* **Action item**: From the project description about cultural tightness and risk perception, list the three outcomes that understanding "how cultural tightness influences risk perception and the effectiveness of communication interventions" is said to bring.

* **Document segment**:
What problem is your project aiming to address?

Our project aims to establish how national differences in what is known as ‘cultural tightness’ or ‘looseness’ – essentially, how strictly people adhere to and enforce social norms –influence risk perceptions in relation to different threats to safety.

For instance, Singapore, which has strict laws and fines against littering, is considered a relatively tight culture, while the Netherlands, with its liberal attitudes towards personal freedoms, is seen as a relatively loose one. Tighter cultures might worry more about safety threats than looser cultures because historically they experienced more of them. Alternatively, they might worry less because they managed threats more effectively.

We will test these theories using the World Risk Poll data. In addition, we will experimentally test how cultural tightness or looseness influences the effectiveness of communication interventions. These interventions will include informing people about relevant others’ behaviour and the consequences of inaction. Our goal is to improve risk mitigating behaviours, such as purchasing insurance to mitigate the impact of extreme weather or reducing household water consumption to address water shortages.

Understanding how cultural tightness influences risk perception and the effectiveness of communication interventions will improve public knowledge of risk, inform culture-specific interventions, and ultimately enhance public safety worldwide.

How are you going to go about this?

We will examine how cultural tightness or looseness in 57 different countries influences risk perception across various types of threat using the World Risk Poll data. Specifically, we will conduct statistical analyses in which we will predict risk perception based on both cultural tightness and the specific type of threat, as well as the interaction between culture and threat type. We will use cultural tightness scores from previous research studies that have classified cultures into tight and loose categories.

In the second part of our project, we will follow up on the results by conducting randomized experiments in culturally tighter and culturally looser countries. In these experiments we will test the efficacy of several communication interventions, such as messages that highlight negative social consequences of not taking actions, or messages that describe what other people consider as proper actions, with the goal of promoting risk mitigating behaviour.

* **Data extracts**:
First-principles data

a-Co87Nb13; r2SCAN (remark: a learned potential made the glass); density (d): 8.911 g/cm^3; mean number of nearest neighbours: 12.6; bond length averaged over all bonds: 2.567 angstrom; formation energy relative to the pure elements: 0.0887 eV per atom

Calculated properties

formula & symmetry & method & cell volume per atom [Å3/atom] \\
\hline
Li3PS4 & #161 & r²SCAN & 19.5 \\
SmTbMn2O6 & #31 & r²SCAN+U+rVV10 & 11.5 \\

Calculated properties

Q: What does LAK give for a Mn-for-Ni substitution (Mn_{Ni}) (site 2 of 5) in Ni₁₂Sn₃Sb (P4/mmm, No. 123) (8.33% Mn substitution)?
A: The density of states within about 0.4 eV of the Fermi energy is 0.589 states/eV per atom, the spin polarization ratio near the Fermi energy is -25.63 %, the total magnetization of the cell is 8.032 Bohr magnetons and the largest local magnetic moment (spin contribution) is 3.638 Bohr magnetons.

| crystal | symmetry | case | functional | mean density of states in a window of roughly ±0.4 eV centred on E_F [states/eV per atom] |
|---|---|---|---|---|
| Hf4Au2AlIn | P4/mmm | 1 + 1 superlattice | TPSS | 0.833 |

* **Solution to the problem**:
- Improve public knowledge of risk
- Inform culture-specific interventions
- Ultimately enhance public safety worldwide